Only a slice of the listing below is wanted. Retype the lines from the one containing "Ga 3.937 16.023 11.074" through the one containing "O -4.607 14.83 12.856", exactly, both ends included.
___ Data to use ___
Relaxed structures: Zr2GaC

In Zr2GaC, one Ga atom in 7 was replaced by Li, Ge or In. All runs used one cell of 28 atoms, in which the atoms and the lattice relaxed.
___
___ Data to use ___
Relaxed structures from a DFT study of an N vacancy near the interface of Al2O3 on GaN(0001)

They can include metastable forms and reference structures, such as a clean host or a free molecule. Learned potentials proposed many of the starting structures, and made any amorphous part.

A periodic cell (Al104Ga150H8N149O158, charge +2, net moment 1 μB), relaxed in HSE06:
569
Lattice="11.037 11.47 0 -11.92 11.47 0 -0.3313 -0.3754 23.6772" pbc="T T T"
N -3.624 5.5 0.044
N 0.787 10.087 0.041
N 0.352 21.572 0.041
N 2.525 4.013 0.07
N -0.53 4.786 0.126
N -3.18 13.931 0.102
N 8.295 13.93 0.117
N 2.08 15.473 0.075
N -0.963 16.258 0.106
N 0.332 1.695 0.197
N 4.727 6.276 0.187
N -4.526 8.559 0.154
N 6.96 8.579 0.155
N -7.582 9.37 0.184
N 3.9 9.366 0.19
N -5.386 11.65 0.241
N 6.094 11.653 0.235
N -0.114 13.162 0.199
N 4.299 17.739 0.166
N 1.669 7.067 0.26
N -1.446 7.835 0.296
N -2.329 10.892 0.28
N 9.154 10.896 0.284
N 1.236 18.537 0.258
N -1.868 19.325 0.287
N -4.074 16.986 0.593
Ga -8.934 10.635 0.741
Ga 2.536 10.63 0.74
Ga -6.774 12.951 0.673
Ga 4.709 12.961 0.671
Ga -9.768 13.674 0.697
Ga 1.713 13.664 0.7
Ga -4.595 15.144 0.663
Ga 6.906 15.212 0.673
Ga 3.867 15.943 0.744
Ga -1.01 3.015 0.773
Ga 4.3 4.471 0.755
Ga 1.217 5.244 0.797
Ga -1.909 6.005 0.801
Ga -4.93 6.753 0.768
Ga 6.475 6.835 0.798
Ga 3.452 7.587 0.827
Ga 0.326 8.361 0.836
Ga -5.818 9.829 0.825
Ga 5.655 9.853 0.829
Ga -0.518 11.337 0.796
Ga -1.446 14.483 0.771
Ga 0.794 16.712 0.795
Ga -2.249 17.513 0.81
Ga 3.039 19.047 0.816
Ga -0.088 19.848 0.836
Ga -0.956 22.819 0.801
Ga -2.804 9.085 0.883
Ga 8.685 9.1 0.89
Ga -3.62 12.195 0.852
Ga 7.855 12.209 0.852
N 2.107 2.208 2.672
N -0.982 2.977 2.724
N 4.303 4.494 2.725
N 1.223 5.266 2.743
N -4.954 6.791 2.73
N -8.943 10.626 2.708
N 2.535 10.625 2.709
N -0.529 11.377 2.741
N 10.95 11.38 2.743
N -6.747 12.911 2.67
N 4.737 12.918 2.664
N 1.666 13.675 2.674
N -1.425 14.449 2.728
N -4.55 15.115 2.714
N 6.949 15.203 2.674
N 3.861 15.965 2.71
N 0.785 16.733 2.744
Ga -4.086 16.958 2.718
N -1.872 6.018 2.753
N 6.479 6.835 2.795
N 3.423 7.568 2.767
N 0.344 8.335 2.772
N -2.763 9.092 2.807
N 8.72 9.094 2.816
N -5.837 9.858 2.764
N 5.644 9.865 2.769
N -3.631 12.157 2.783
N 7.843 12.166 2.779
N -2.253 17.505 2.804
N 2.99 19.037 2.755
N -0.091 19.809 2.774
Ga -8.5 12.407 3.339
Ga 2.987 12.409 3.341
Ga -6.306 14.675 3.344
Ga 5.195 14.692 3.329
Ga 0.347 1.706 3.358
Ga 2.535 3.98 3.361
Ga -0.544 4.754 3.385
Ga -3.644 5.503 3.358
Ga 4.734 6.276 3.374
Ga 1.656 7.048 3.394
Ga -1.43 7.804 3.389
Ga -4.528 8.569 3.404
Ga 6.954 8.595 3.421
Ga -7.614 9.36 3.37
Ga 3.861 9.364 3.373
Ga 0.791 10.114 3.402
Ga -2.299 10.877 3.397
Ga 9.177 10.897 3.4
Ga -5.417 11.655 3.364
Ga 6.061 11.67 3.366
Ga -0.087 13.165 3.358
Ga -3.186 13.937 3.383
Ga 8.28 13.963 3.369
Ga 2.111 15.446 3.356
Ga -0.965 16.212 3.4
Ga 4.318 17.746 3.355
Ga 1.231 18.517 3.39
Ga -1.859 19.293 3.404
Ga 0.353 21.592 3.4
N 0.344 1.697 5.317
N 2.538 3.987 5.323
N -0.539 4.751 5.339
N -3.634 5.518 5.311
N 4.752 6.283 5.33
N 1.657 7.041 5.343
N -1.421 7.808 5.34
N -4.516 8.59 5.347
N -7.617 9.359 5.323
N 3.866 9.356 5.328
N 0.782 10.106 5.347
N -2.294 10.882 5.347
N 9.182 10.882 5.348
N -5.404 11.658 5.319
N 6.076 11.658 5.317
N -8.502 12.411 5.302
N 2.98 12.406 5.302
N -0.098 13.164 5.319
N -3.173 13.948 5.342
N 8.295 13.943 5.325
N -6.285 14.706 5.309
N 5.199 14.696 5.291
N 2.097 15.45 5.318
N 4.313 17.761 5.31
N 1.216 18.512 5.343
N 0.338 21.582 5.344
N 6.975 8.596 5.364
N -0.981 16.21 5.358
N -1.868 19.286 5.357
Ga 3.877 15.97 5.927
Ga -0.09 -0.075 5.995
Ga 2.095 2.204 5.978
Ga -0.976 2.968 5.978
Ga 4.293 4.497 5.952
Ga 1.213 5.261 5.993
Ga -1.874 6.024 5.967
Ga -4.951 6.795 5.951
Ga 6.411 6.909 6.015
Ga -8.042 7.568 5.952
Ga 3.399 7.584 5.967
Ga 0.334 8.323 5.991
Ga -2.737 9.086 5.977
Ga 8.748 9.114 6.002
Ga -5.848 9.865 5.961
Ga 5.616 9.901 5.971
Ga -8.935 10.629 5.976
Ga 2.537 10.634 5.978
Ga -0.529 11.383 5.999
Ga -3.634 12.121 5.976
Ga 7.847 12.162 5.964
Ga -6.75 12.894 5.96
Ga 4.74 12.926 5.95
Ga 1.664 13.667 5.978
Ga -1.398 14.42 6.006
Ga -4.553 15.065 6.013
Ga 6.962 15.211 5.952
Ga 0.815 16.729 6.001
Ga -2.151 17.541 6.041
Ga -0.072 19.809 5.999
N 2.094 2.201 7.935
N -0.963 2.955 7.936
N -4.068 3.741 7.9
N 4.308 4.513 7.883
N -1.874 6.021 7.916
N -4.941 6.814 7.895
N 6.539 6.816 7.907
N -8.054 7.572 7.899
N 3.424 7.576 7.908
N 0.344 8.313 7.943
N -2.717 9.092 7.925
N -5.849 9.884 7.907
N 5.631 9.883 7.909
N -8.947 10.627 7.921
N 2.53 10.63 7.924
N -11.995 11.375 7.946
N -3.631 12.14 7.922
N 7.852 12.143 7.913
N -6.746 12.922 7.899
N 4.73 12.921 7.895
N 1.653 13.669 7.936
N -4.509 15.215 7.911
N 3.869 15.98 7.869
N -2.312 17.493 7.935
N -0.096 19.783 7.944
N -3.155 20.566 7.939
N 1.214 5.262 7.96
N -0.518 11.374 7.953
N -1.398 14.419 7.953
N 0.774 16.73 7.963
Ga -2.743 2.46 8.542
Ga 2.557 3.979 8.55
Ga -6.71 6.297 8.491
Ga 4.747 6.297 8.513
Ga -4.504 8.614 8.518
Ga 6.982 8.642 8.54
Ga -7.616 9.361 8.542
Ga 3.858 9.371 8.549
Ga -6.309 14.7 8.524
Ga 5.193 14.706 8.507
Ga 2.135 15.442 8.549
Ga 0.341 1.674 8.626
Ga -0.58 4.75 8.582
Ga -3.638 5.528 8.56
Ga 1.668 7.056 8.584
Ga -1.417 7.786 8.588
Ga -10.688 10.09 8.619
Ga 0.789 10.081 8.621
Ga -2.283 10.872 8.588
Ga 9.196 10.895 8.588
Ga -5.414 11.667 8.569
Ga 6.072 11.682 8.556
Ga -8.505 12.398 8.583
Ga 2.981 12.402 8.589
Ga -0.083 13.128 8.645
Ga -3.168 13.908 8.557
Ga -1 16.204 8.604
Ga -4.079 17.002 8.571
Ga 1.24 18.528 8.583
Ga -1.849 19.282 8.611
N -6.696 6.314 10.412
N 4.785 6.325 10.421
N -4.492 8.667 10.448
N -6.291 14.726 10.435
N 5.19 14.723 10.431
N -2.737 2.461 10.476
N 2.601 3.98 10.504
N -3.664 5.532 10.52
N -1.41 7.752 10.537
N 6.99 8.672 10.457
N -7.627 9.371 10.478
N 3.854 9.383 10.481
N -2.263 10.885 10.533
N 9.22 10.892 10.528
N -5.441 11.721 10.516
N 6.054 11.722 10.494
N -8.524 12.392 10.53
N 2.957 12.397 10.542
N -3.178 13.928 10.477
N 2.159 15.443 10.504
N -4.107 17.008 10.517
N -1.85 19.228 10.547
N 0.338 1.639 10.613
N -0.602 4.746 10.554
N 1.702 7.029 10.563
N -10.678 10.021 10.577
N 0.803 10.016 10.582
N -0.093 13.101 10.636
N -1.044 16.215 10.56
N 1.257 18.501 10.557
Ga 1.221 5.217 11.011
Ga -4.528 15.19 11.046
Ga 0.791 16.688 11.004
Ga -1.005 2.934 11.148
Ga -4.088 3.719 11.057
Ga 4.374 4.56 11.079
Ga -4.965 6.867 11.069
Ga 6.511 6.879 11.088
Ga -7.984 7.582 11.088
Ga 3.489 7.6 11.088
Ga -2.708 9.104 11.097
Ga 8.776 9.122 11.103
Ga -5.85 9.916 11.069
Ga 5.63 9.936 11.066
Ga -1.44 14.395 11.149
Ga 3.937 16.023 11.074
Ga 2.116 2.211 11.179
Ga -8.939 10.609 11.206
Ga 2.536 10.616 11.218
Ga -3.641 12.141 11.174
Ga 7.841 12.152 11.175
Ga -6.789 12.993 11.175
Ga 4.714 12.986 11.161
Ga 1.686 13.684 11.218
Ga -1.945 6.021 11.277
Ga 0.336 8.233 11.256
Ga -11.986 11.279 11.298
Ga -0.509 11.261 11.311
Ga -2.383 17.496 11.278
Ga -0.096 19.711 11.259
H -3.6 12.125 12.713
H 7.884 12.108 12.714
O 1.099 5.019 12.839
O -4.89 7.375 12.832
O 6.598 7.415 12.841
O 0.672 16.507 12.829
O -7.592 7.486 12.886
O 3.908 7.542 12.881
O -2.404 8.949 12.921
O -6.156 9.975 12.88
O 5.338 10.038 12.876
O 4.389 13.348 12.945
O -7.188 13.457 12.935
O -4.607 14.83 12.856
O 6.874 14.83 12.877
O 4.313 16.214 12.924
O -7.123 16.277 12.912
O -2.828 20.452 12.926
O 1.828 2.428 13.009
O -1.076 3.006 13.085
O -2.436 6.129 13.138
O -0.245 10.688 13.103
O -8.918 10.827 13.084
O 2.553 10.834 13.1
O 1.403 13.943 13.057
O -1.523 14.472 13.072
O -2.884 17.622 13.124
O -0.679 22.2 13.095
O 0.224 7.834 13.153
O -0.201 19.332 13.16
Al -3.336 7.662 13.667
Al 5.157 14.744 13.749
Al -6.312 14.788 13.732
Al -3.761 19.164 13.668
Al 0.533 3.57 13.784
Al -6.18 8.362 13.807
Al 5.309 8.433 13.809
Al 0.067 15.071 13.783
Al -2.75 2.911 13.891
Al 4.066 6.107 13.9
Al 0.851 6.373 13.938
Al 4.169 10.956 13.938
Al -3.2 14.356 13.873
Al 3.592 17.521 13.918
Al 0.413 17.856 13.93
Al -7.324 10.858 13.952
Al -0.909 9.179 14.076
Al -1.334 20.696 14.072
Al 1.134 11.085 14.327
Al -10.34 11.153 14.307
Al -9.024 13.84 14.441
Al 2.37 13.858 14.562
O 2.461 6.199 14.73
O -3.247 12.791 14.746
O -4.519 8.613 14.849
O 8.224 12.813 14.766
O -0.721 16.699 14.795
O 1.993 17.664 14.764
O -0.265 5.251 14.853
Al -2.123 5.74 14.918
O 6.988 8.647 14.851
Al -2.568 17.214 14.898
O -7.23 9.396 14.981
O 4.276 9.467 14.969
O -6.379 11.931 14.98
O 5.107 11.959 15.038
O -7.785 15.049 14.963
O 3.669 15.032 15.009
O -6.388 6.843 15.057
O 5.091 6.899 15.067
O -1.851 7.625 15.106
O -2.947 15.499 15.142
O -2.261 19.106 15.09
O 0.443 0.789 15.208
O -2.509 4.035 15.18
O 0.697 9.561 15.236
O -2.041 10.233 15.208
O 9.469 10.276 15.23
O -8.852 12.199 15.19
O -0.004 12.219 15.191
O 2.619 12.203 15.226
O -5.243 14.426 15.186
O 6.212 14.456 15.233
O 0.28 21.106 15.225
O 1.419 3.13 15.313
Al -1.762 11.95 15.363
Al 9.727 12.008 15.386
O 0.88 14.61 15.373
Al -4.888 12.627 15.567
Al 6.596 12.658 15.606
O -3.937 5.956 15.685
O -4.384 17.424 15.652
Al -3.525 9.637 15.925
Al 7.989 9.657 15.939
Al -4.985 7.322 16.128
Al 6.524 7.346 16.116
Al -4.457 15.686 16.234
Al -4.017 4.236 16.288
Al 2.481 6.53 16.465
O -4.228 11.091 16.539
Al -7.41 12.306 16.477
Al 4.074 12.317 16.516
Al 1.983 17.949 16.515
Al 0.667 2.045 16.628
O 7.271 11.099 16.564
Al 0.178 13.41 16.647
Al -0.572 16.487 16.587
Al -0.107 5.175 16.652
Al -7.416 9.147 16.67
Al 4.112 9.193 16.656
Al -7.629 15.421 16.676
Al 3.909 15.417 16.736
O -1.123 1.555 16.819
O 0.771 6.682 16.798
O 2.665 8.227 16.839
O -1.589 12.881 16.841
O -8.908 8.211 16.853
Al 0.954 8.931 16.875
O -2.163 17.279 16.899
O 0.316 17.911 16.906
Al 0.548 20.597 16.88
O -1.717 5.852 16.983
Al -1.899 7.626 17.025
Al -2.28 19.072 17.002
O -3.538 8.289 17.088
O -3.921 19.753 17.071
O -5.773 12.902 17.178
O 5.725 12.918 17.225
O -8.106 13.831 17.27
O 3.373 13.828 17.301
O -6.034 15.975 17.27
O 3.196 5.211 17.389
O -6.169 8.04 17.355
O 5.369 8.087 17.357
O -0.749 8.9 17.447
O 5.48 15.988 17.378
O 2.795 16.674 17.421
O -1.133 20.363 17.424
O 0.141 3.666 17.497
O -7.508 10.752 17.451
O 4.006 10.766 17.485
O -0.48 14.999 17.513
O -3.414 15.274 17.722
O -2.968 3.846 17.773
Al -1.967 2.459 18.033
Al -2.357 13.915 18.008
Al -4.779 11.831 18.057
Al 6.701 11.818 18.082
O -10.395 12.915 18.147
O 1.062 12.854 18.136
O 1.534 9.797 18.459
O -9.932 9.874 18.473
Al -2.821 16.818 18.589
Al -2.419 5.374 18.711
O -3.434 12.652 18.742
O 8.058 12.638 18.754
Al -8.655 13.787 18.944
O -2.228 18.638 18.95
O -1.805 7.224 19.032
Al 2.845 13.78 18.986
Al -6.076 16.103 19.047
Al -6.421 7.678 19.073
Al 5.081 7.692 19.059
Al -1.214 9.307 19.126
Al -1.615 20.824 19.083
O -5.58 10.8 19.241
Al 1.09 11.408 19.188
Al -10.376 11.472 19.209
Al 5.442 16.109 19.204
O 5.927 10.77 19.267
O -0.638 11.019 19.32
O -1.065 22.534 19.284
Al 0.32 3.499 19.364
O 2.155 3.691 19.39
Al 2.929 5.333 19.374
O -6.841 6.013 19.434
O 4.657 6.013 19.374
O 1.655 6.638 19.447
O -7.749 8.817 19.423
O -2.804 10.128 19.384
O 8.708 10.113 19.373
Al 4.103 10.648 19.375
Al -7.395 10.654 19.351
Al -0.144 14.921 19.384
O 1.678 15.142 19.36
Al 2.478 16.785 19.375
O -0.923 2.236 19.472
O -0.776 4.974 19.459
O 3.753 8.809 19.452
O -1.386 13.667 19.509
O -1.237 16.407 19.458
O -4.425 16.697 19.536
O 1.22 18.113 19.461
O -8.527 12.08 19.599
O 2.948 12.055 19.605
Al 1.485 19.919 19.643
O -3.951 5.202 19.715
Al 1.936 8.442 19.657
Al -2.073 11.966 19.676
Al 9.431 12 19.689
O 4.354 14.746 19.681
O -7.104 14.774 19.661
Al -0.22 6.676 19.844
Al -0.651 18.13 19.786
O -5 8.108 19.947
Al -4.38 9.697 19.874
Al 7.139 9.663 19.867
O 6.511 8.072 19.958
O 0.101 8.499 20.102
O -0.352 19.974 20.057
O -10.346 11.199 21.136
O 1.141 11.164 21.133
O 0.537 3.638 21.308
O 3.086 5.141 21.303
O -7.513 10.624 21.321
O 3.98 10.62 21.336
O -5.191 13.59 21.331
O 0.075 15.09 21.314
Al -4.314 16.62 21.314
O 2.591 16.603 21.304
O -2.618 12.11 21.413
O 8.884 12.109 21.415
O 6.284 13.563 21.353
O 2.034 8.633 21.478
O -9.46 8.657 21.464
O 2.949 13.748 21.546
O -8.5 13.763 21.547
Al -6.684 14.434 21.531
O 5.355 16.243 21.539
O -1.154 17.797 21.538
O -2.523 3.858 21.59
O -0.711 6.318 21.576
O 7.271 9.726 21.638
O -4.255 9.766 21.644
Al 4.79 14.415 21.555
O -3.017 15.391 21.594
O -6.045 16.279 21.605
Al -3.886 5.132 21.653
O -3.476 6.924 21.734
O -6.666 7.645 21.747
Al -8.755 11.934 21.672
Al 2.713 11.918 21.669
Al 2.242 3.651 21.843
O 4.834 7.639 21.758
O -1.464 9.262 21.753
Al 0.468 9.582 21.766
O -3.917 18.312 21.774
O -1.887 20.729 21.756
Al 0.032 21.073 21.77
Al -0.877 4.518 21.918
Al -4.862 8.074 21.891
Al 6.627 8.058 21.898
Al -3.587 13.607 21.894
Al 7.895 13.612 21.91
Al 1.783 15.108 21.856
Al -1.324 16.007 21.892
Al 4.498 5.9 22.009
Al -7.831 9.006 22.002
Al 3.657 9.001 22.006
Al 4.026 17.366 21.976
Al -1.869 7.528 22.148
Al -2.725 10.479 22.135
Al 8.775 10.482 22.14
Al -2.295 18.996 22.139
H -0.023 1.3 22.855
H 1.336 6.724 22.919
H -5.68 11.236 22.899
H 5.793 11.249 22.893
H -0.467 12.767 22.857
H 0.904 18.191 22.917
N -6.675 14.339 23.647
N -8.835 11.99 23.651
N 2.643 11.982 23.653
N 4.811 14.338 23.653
___
___ Data to use ___
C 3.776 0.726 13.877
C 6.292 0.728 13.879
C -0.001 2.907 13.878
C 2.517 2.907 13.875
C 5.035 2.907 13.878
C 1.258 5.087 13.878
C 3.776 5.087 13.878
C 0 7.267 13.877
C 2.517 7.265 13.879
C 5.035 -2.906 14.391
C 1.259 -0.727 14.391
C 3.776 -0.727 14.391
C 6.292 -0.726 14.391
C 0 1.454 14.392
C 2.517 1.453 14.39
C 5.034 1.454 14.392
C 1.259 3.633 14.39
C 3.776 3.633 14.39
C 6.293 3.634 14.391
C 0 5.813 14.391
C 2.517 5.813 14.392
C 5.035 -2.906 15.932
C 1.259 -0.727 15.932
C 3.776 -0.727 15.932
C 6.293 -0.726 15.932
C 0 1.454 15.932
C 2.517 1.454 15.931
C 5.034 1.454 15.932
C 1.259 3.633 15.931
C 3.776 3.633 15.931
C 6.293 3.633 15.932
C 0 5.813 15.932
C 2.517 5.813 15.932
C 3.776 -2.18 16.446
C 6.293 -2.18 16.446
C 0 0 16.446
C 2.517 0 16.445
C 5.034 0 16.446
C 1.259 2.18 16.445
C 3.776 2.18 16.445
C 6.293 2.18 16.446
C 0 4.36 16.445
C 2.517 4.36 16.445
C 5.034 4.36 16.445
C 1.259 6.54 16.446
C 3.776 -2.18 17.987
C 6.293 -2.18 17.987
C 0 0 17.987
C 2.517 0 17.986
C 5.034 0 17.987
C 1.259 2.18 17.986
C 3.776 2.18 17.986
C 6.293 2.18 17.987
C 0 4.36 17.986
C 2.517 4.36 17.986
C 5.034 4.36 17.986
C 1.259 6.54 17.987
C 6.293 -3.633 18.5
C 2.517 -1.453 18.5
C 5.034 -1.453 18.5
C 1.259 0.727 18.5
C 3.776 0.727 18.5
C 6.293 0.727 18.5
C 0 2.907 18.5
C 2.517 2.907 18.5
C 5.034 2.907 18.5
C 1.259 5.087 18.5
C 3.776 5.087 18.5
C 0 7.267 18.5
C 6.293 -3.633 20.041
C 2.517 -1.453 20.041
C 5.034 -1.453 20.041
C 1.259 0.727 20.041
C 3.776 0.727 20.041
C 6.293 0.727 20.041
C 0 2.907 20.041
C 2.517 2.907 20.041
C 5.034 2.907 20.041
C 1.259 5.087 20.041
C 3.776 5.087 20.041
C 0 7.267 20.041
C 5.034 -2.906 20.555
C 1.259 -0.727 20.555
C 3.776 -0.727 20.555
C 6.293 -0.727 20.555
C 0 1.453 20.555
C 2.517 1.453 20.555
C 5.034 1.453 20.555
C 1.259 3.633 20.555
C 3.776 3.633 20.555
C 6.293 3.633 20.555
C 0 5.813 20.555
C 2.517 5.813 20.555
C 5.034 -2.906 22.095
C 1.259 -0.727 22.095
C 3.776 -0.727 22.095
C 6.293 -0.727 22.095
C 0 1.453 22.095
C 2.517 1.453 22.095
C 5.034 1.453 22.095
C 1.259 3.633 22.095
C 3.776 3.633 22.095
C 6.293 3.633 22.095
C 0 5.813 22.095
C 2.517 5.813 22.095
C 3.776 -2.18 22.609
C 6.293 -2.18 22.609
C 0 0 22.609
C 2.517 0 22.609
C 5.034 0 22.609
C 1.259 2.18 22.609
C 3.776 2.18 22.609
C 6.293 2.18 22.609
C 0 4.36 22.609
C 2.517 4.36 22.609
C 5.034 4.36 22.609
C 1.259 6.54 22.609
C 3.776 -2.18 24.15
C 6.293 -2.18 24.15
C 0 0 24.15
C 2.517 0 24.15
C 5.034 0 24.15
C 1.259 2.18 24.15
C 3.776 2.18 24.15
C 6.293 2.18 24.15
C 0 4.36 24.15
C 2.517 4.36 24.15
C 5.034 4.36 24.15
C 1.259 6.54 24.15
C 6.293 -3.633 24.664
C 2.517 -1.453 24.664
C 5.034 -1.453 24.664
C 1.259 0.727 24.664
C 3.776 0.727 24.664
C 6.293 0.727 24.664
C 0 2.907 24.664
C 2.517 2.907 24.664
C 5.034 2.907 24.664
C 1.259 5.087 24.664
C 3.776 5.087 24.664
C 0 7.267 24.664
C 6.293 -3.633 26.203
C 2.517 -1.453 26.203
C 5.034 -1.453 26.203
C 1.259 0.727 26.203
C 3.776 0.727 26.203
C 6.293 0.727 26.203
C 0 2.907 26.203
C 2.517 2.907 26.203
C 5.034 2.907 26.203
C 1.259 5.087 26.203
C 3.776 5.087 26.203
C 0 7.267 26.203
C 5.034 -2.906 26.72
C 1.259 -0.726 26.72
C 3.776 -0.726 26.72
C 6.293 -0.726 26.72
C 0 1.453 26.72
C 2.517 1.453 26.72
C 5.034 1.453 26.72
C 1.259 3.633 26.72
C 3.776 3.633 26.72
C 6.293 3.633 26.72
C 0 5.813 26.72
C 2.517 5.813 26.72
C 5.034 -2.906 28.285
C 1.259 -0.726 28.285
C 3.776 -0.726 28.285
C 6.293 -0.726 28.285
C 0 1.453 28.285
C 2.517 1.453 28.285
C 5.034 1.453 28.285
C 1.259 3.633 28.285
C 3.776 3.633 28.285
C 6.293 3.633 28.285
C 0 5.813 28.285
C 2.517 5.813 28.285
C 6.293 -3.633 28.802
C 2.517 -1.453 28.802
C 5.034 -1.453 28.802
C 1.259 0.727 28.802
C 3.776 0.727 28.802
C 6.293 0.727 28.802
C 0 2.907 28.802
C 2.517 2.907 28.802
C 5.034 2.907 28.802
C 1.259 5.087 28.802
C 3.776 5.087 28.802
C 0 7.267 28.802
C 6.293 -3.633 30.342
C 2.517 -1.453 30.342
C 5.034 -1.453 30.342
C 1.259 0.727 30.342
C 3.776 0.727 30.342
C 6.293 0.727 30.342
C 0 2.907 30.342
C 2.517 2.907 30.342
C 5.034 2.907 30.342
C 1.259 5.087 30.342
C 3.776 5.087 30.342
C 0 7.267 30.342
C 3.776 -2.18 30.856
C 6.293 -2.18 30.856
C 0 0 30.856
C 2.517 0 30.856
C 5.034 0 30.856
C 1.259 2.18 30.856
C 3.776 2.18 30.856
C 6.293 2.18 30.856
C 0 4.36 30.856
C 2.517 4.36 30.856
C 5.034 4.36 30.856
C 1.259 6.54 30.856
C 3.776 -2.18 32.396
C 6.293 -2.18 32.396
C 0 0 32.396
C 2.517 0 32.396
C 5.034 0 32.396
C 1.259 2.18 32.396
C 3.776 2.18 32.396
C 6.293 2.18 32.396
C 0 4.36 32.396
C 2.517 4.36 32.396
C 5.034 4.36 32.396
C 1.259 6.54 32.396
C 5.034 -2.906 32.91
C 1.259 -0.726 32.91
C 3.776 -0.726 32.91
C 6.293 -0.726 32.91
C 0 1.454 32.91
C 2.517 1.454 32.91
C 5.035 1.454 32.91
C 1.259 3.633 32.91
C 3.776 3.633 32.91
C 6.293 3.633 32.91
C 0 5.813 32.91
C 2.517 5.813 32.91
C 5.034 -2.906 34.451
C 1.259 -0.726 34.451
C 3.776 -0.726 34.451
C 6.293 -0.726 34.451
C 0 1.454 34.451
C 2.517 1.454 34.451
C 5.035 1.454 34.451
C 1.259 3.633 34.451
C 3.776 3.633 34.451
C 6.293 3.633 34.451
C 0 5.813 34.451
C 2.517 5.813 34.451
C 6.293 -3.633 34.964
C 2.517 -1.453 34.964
___
**Result of the task:**
Ga 3.937 16.023 11.074
Ga 2.116 2.211 11.179
Ga -8.939 10.609 11.206
Ga 2.536 10.616 11.218
Ga -3.641 12.141 11.174
Ga 7.841 12.152 11.175
Ga -6.789 12.993 11.175
Ga 4.714 12.986 11.161
Ga 1.686 13.684 11.218
Ga -1.945 6.021 11.277
Ga 0.336 8.233 11.256
Ga -11.986 11.279 11.298
Ga -0.509 11.261 11.311
Ga -2.383 17.496 11.278
Ga -0.096 19.711 11.259
H -3.6 12.125 12.713
H 7.884 12.108 12.714
O 1.099 5.019 12.839
O -4.89 7.375 12.832
O 6.598 7.415 12.841
O 0.672 16.507 12.829
O -7.592 7.486 12.886
O 3.908 7.542 12.881
O -2.404 8.949 12.921
O -6.156 9.975 12.88
O 5.338 10.038 12.876
O 4.389 13.348 12.945
O -7.188 13.457 12.935
O -4.607 14.83 12.856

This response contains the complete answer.